◆ **Page extract**
____________________

May 11th, 13:57
Blog - 11th May 2023
In this blog I consider: Local Elections; the ‘Horizon’ and ‘Pioneer’ scientific research programmes; the ‘Changing Futures’ programme that helps people with multiple disadvantages; Newsletters, Briefing Papers and Webinars.
Local elections were held last week, including elections for the Kirkby Stephen Town Council in Cumbria. I was one of the successful candidates. I am very grateful to all those who voted for me and am looking forward to being a Kirkby Stephen Town Councillor. It will certainly give me another perspective on local government and public services. It may even give me some subjects to discuss in this blog!
Everyone is agreed that low productivity is holding back economic growth in Britain. Everyone is also agreed that scientific research is essential if productivity is to be increased. So, why is the government going out of its way to weaken scientific research in Britain?
Until 2021, Britain participated in the European Union’s ‘Horizon’ scheme that facilitates scientific research and co-operation in European Union states and associated countries. Even though Britain has left the European Union there is no need to leave the Horizon scheme, but the government took Britain out of the scheme in 2021, and since then has been dithering over whether to re-join Horizon or to think of something else.
The government’s alternative plan is called ‘Pioneer’. This was launched last month and its stated aim is ‘to strengthen the UK’s position as a science and technology superpower’. However, this approach reflects the political values of the government’s core supporters rather than an awareness of how scientific research works. In the modern world, scientific progress is achieved through international co-operation, not through jingoism. ‘Pioneer’ has been widely criticised because it offers insufficient international collaboration, especially on climate change and environmental sustainability.
‘Pioneer’ also lacks the economies of scale that are available to ‘Horizon’. The government proposes a budget of £14.6billion ($18.2billion) for ‘Pioneer’ until 2027, whereas ‘Horizon’ has a budget of €95.5billion ($105billion). This enables organisations that participate in ‘Horizon’ to participate in larger schemes than would be available to those that participate in ‘Pioneer’. Also, unlike Horizon funding, the Pioneer sums are not guaranteed — they will go through regular government ‘spending reviews’ and may therefore be reduced at a later date.

____________________

According to the blog post on local elections and research programmes, to which town council was the writer elected?

◆ **Data below**
____________________

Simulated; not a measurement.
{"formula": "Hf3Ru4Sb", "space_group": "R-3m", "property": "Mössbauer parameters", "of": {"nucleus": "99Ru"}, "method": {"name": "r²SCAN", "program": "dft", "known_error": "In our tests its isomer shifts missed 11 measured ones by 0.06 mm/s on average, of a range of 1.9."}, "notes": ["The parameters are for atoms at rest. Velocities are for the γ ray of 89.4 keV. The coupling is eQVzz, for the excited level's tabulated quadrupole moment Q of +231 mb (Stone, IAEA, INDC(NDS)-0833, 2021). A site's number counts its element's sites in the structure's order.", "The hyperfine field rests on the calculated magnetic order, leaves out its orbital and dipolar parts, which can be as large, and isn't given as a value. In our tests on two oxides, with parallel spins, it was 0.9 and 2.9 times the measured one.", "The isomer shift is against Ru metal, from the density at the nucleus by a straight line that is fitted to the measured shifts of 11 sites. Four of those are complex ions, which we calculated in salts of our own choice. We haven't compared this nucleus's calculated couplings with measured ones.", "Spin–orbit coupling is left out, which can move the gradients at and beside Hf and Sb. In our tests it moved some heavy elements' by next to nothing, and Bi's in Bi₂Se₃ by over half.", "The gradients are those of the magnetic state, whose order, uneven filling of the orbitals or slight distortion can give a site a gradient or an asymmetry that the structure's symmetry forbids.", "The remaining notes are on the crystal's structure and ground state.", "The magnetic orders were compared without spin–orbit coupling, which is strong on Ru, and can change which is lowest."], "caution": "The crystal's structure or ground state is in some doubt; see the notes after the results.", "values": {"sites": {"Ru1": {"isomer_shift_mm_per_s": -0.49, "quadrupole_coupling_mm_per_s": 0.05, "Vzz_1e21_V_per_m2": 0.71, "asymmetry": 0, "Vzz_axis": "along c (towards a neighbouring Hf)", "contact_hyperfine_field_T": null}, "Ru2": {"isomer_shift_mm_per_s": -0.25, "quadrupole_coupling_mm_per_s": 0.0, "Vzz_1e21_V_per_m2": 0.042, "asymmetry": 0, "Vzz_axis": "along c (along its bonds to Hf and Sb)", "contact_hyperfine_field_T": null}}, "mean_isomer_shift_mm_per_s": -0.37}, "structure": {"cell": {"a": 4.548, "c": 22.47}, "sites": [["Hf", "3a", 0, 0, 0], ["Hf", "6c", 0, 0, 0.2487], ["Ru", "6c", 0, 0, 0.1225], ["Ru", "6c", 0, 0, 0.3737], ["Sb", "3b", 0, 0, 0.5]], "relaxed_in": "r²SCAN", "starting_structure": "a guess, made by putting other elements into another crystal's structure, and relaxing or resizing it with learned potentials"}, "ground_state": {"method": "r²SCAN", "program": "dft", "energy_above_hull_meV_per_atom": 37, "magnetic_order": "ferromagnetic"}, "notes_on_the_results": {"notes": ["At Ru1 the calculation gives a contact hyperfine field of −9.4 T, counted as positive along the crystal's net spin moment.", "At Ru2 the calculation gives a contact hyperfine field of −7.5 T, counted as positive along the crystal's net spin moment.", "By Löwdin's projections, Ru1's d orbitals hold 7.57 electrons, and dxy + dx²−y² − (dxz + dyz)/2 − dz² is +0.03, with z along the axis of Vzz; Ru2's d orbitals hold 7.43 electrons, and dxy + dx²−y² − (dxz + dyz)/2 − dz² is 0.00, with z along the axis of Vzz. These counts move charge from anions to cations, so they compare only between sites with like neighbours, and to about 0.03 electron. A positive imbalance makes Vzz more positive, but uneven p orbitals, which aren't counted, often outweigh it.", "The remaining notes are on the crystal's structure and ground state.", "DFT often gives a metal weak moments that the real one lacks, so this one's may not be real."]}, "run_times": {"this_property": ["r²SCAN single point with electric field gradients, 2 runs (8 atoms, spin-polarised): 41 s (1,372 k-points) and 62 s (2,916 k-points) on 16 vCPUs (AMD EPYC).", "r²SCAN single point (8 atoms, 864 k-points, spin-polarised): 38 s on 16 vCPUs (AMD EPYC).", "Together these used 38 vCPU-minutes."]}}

____________________

◆ **Solution for this problem**
Kirkby Stephen Town Council in Cumbria.